This document is relevant for: Inf1, Inf2, Trn1, Trn2, Trn3

NRT Async APIs: Best Practices#

Note

The Neuron Runtime Async APIs are currently in early release and may change across Neuron versions.

Sync vs Async APIs#

With the introduction of the explicit async APIs, the Neuron Runtime provides users with a choice between synchronous APIs and asynchronous APIs. Choosing the right approach depends on your workload requirements and performance goals.

When to Use Synchronous APIs#

Synchronous APIs are appropriate when:

  • Prototyping or debugging — Blocking behavior simplifies reasoning about execution order and makes it easier to isolate issues.

  • Simple, sequential workloads — If your application processes one request at a time without pipelining, the added complexity of async APIs may not provide meaningful benefit.

When to Use Asynchronous APIs#

Asynchronous APIs are recommended when:

  • Maximizing device utilization — Async APIs allow you to queue future execution requests while the device processes current work, eliminating idle time between operations.

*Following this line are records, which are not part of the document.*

Computed values

Rb2SnO2S in Cmcm
functional: r2SCAN+rVV10
atomic volume: 22.0 Å3/atom

Sr2Pd2Si in C2/c
functional: r2SCAN+rVV10
atomic volume: 23.1 Å3/atom

Sm2Rh3Zn in R-3m, no. 166
functional: r2SCAN
atomic volume: 18.0 Å3/atom

Ca8Nb7SbO24(O2)4 in P1
functional: r2SCAN
atomic volume: 14.1 Å3/atom

NiIn36Te17Se18 in P3m1, no. 156
functional: r2SCAN+rVV10
atomic volume: 31.9 Å3/atom

Bi3InS6 in P21/m, no. 11
functional: r2SCAN+rVV10
atomic volume: 24.5 Å3/atom

EuRuIn5 in P4/mmm, no. 123
functional: r2SCAN
atomic volume: 23.6 Å3/atom

Heusler Co2MnSi
functional: r2SCAN
atomic volume: 10.9 Å3/atom
lab value: volume 11.09 Å³/atom (diffraction)

ordered GaTe0.25Se0.75 in Cm, no. 8
functional: r2SCAN+rVV10
atomic volume: 26.1 Å3/atom

Ta4CoBe in I422
functional: r2SCAN
atomic volume: 15.0 Å3/atom

PbRu3O8 in Immm, no. 71
functional: r2SCAN
atomic volume: 11.4 Å3/atom

TbPt7Ge2 in I4/mmm
functional: r2SCAN
atomic volume: 16.9 Å3/atom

  • Pipelining across Execution Units — Async APIs enable the overlapping of work between different Execution Units, allowing for customizable pipelining schemes, reducing Execution Unit idle time.

  • Overlapping device work with CPU work — Non-blocking APIs free the CPU to perform other tasks (e.g., preprocessing, request management) while the device processes requests.

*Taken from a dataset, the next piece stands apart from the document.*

Calculations on TaPd4 (space group I4/m) (keeping the TaNi4 lattice) with r2SCAN yield a mean nearest-neighbour (NN) spacing of 2.537 Å and a mean distance d_avg of the 12 nearest atoms from the Pd site of 2.553 Å.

Maximizing Device Utilization#

To maximize device utilization, applications should keep execution unit queues saturated with work at all times. Rather than waiting for each request to complete before submitting the next request, use the schedule APIs to queue multiple requests ahead of execution—this ensures the device always has work ready to execute when the current operation finishes. Monitor queue depth using completion APIs like nrta_get_sequence to track how many requests remain in flight, and submit new work as completions occur to maintain a steady pipeline. Avoid letting the queue drain completely, as this creates idle gaps while the CPU prepares and submits the next request. A good rule of thumb is to keep at least 2-3 requests queued per execution unit to absorb any variability in CPU scheduling or request preparation time. For workloads that span multiple execution units, submit work to each unit as soon as the data dependencies are satisfied—this allows compute, communication, and data transfer operations to overlap, further improving overall device utilization.

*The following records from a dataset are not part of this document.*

CCSD(T)//ωB97X-D3(BJ) predicts that the gas-phase dissociation AlMe(NMe2) → AlMe + NMe2 (remark: not checked against measurements) has a BDE at 0 K of 2.40 eV.

LAK on r2SCAN geometries predicts that an O atom (bonded to 2 In and 2 Ga; 3.76 Å from the defect) at interstitial H (charge +1; as a hydroxyl; nearest metals Ga at 2.4 Å, Ga at 2.6 Å, In at 2.7 Å, In at 2.8 Å and In at 2.8 Å) in amorphous InGaZnO4 (remark: such values missed their lab check; a learned potential made the glass) has an oxygen-17 quadrupolar coupling C_Q of -2.36 MHz.

HSE06//r2SCAN+rVV10 predicts that the reaction HCl(g) → HCl(surface, split or whole) on otherwise bare amorphous HfO₂ slab carrying 15.1 adsorbed HCl per nm² (1.20 nm² supercell) (remark: not checked against measurements; a rebuilt layer, which a real surface needn't reach; one patch of a glass that a learned potential made) has a mean ΔE_rxn from zero up to this coverage of -0.81 eV and a coverage-averaged reaction energy, 10.0 nm⁻² → this coverage of -0.64 eV.

HSE06 (relaxed in HSE06) predicts that interstitial H in amorphous In-Ga-Zn oxide (In:Ga:Zn = 2:1:2) (161-atom sample no. 3) (remark: a learned potential made the glass; not checked against measurements; the RPA puts such levels lower in energy) has a conduction band minimum minus the (+1/-1) transition level from the lowest formation energy over sites in each charge state (only the hydride included for -1) of -1.06 eV and an E_c − E(+1/-1), lowest-energy site for each charge state of -0.74 eV.

HSE predicts that V_O with 2 added F near the a-HfO₂/a-InGaZn₄O₇ interface (6.7 Å into the a-InGaZn₄O₇ from interface 1) (remark: one site in one model; shallow levels aren't counted; a nearby site is lower; a lower state of another sort isn't counted) has a thermodynamically stable charge state for all Fermi levels in the gap of amorphous InGaZn₄O₇ of 0.00 e.

transition-state theory on r2SCAN+rVV10 predicts that the reaction NiCp2 → C10H9Ni* + H* (by C-H scission; NiCp2 = bis(cyclopentadienyl)nickel) on clean (0001) facet of Ru (1.01 nm² surface unit cell, gas-phase pressure of 10 Pa) (remark: this method missed its lab check on sticking probabilities; crowded by its periodic images) has a log10 of the rate constant of the reverse reaction in s⁻¹ at 250 °C of 6.5 and a log10 of the reactive sticking probability at 250 °C of 0.0.

transition-state theory on r2SCAN+rVV10 predicts that the reaction HfCp2Me2 → Hf(C5H5)2Me* + Me* (HfCp2Me2 = bis(cyclopentadienyl)dimethylhafnium) at a full inhibitor layer of pyridine (bound by pyridine → C5H4N* + ½ H2; 4.7 per nm²), less one molecule per cell, on clean (110) facet of W (1.48 nm² surface unit cell, gas-phase pressure of 10 Pa) (remark: not checked against measurements; a product has no bond to the surface, and might desorb; an unconfirmed saddle; the product can fall back, so it assumes a further step that takes 1 s; with estimated vibrations) has a log10 of the site-normalized net reaction rate in s⁻¹ at 150 °C, with competing channels neglected of -15.4, a log10 of the site-normalized net reaction rate in s⁻¹ at 250 °C, with competing channels neglected of -15.4 and a log10 of the site-normalized net reaction rate in s⁻¹ at 350 °C, with competing channels neglected of -15.5.

r2SCAN-D4//ωB97X-D3(BJ) gives dissociative electron capture by gaseous MoF₂ to give MoF + F⁻ (remark: not checked against measurements) a thermodynamic threshold (T = 0 K) of 1.96 eV.

HSE06-D3(BJ)//r2SCAN+rVV10 predicts that the reaction GaCl3* + PMe3(g) → GaCl3(PMe3)* at a top Ga atom (originally bonded to 3 O) on bare β-Ga2O3(010) (1.37 nm² cell) (remark: not checked against measurements; a state may be metastable; the surface is metastable, as it has a lower form) has an energy change on ligand uptake of -1.13 eV.

PBE0-D3(BJ)//ωB97X-D3(BJ) predicts that dissociative electron capture by gaseous TiOI₂ to give TiOI + I⁻ (remark: not checked against measurements) has a thermodynamic threshold (T = 0 K) of 0.02 eV.

optB88-vdW//rev-vdW-DF2 predicts that the reaction MoCp(CO)2* → Mo(CO)2* + (Cp)* on Mo(110) precovered with 11.4 O per nm² (1.75 nm² cell) (remark: the same calculation in rev-vdW-DF2 missed its lab check on clean surfaces' barriers; the layer has a lower arrangement that the search missed; the barrier may be far too high, as the path may not begin at the reactant's lowest pose; the clean surface's cell may differ in width) has a transition-state energy relative to that on the clean surface, both referenced to the gas phase of 3.66 eV.

HSE06 on r2SCAN+rVV10 geometries predicts that the tetragonal P42/nmc phase of ZrO₂ with Gd (6.25% of cation sites) and Ga (6.25% of cation sites), charge-balanced by vacancies on 3.12% of the O sublattice (0 GPa, Zr₂₈Gd₂Ga₂O₆₂ quasirandom supercell, single configuration) (remark: the same calculation in r2SCAN+rVV10 missed its lab check) has a total energy relative to the ferroelectric orthorhombic phase (Pca21) of -24.9 meV per formula unit.

r2SCAN+rVV10//rev-vdW-DF2 gives C₂H₅* dissociation into CH₃* + CH₂* on the nitrogen-terminated (10-11) surface of ε-TaN (remark: not checked against measurements) a reaction energy at infinite separation of the adsorbed species of -0.45 eV.

transition-state theory on HSE06-D3(BJ)//r2SCAN+rVV10 predicts that the reaction WF6 → WF5* + F* at a full inhibitor layer of acetic acid (bound by AcOH + OH* → C2H3O2* + H2O; 5.4 per nm²), less one molecule per cell, on amorphous Al₂O₃ surface with an OH density of 7.2 nm⁻² (1.11 nm² surface unit cell, gas-phase pressure of 10 Pa) (remark: not checked against measurements; a higher saddle may lie on the way; a surface atom is drawn up, over an unknown barrier; from a constrained structure, not a true saddle; one patch of a glass that a learned potential made; the reference layer relaxed to a lower form; the slab has a lower form; the top may be a constrained point on the way into the layer; with estimated vibrations) has a log10 of the rate constant from the adsorbed state in s⁻¹ at 400 °C of -9.1.

GGA-PBEsol gives the a fault with a vector of about [0.25 -0.5 0.25], which began as the Al-rich antiphase boundary on (1 0 1) with displacement vector 1/2[1 -1 0] in L12 Al3Lu (remark: not checked against measurements; it slid to another displacement vector as it relaxed) an antiphase domain boundary energy at the elemental aluminum chemical potential of 0.332 J m-2.

B2GP-PLYP-D3(BJ)//ωB97X-D3(BJ) gives the reaction SiH₂(g) + e⁻ → SiH⁺(g) + H(g) + 2e⁻ (remark: not checked against measurements) a thermodynamic threshold (T = 0 K) of 11.01 eV.

optB88-vdW//rev-vdW-DF2 gives SiClF3 adsorbed on Si/Ti-terminated Ti5Si3(0001) (remark: the same calculation in rev-vdW-DF2 missed its lab check on binding energies; the program warned about an electronic state; some starts fell apart, so it may be short-lived) a harmonic Gibbs free energy of adsorption at 10 Pa and 200 °C of -0.56 eV, a harmonic Gibbs free energy of adsorption at 10 Pa and 300 °C of -0.30 eV and a harmonic Gibbs free energy of adsorption at 10 Pa and 400 °C of -0.04 eV.

PBE0-D3(BJ)//ωB97X-D3(BJ) predicts that dissociative electron capture by gaseous SiHClBr₂ to give SiHBr₂ + Cl⁻ (remark: not checked against measurements) has a thermodynamic threshold (T = 0 K) of 0.98 eV.

ωB97X-D3(BJ) gives gaseous GaMe2(NMe2)⁻ (doublet, anion of: (dimethylamido)dimethylgallium) (remark: the ion is at best metastable) a Hirshfeld charge on Ga of 0.08 e, a Hirshfeld charge on each CH3 ligand of -0.32 e, a Hirshfeld charge on the NMe2 ligand of -0.43 e, an unpaired spin population on gallium from Hirshfeld analysis of 0.69, a Hirshfeld spin population of each methyl group bound to the central atom of 0.1 and a Hirshfeld spin population on the dimethylamido ligand of 0.11.

PBEsol on HSE06 geometries predicts that a complex of phosphorus at the nitrogen position and a nitrogen monovacancy in GaN (gallium(III) nitride) (charge 0, spin 1/2, about Cs symmetry, nucleus: Ga with 4 N at 1.94 to 1.96 Å, 5.57 Å from the atom with the most spin, mean of 2 alike) has a ⁶⁹Ga quadrupole coupling constant of 5.13 MHz and a net unpaired spin inside the atomic Voronoi polyhedron of 0.006 electrons.

B2GP-PLYP-D3(BJ)//ωB97X-D3(BJ) gives gaseous SbMe2(NHMe) (name: dimethyl(methylamido)antimony) (remark: not checked against measurements; the ion is at best metastable) an electron affinity (adiabatic) of -0.71 eV and a VDE (anion) of 0.49 eV.

HISS predicts that nitrogen substituting for oxygen in amorphous indium zinc oxide with In:Zn = 1:3 (E_F at CBM, vs. ½N₂ and ½O₂, original O-site coordination: 1 Zn (2.02 Å) + 3 In (2.11, 2.11, 2.45 Å)) (remark: a learned potential made the glass; not checked against measurements, and a related check on crystals missed; one site in one model) has a formation energy of the defect in the +1 charge state of 5.99 eV and a formation energy of the defect in the -1 charge state of 4.07 eV.

PBEsol + transition-state theory with r2SCAN vibrations predicts that CuAl in #12 (0.2 at% Al above stoichiometry, axes chosen so that β = 125°) (remark: the same calculation in r2SCAN missed its lab check on diffusion in compounds; leaves out a mechanism that could be faster; a lower path may exist) has a diffusion activation energy Q of Cu along [010] for net transport, not tracer diffusion, at 300 °C of 1.42 eV, a lg D of Cu parallel to b at 100 °C, mass-transport diffusivity rather than tracer diffusivity, D in cm² s⁻¹ of -22.4, a lg D of Cu parallel to b at 300 °C, mass-transport diffusivity rather than tracer diffusivity, D in cm² s⁻¹ of -15.6 and a lg D of Cu parallel to b at 400 °C, mass-transport diffusivity rather than tracer diffusivity, D in cm² s⁻¹ of -13.8.

scalar-relativistic LDA predicts that the V + Ta system (two neutral atoms in free space) (lowest electronic state found, classical scattering, repulsive part of the potential, vs. center-of-mass energy) (remark: not checked against measurements) has a momentum-transport cross section for collisions at 100 eV of 3.77 Å², a momentum-transport cross section for collisions at 300 eV of 2.52 Å², a momentum-transport cross section for collisions at 1000 eV of 1.47 Å² and a momentum-transport cross section for collisions at 3000 eV of 0.799 Å².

Handling Execution Errors#

Request Error Handling#

When using asynchronous APIs, errors may not surface until after the schedule call returns—the device could encounter a failure mid-execution while the application continues to submit new work. To detect these failures, the runtime provides the nrta_error_tracker_t data structure for tracking errors during asynchronous execution.

The error tracking workflow is as follows:

  1. Create an error tracker — Call nrta_error_tracker_create to allocate an error tracker for a specific logical Neuron Core.

  2. Pass the tracker to schedule calls — When submitting requests via schedule APIs, pass the error tracker as a parameter. The runtime will record any errors that occur during processing of those requests.

  3. Check for errors after completion — After confirming requests have completed, call nrta_error_tracker_get_list to retrieve a list of errors along with the sequence numbers of the failed requests.

A recommended pattern is to check for errors after each batch of completions: first call a completion API like nrta_get_sequence to determine which requests have finished, then call nrta_error_tracker_get_list to identify any failures. This approach ensures errors are detected promptly while maintaining the performance benefits of asynchronous execution.

Example

int lnc = 0;
nrta_error_tracker_t *error_tracker = NULL;

// create error tracker
nrta_error_tracker_create(lnc, &error_tracker);

// submit execution requests
nrta_seq_t req_seq = {};
for (int req = 0; req < 8; req++) {
    nrta_seq_t seq = {};
    NRT_STATUS ret = nrta_execute_schedule(model, inputs, outputs, 0, error_tracker, &seq);
    if (ret != NRT_SUCCESS) {
        if (ret == NRT_QUEUE_FULL) {
            break;
        }
        // handle other errors
        ...
    } else {
        req_seq = seq;
    }
}

// wait for completion
nrta_seq_t completed_seq = {};
while (true) {
    nrta_get_sequence(lnc, NRTA_XU_COMPUTE, &completed_seq);
    if (completed_seq >= req_seq) {
        break;
    }
    usleep(1);
}

// check for execution errors
const nrta_error_t *err_list = NULL;
size_t err_count = 0;
nrta_error_tracker_get_list(error_tracker, &err_list, &err_count);
for (int err_idx = 0; err_idx < err_count; err_idx++) {
    fprintf(stderr, "Request [%x] completed with error %lu\n",
            err_list[err_idx].seq_id, err_list[err_idx].error_code);
}

// cleanup
nrta_error_tracker_destroy(error_tracker);

Execution Unit Degradation#

In rare cases, an execution unit may enter a degraded state due to a non-recoverable error such as a timeout or detectable hardware issue. Once degraded, the execution unit can no longer process requests—all subsequent schedule calls will return NRT_EXEC_UNIT_UNRECOVERABLE. This is a terminal state; the execution unit cannot be restored without terminating and relaunching the application or rebooting the machine. Applications should monitor for this return code and implement appropriate recovery logic, such as releasing resources, notifying upstream services, and relaunching their application.

This document is relevant for: Inf1, Inf2, Trn1, Trn2, Trn3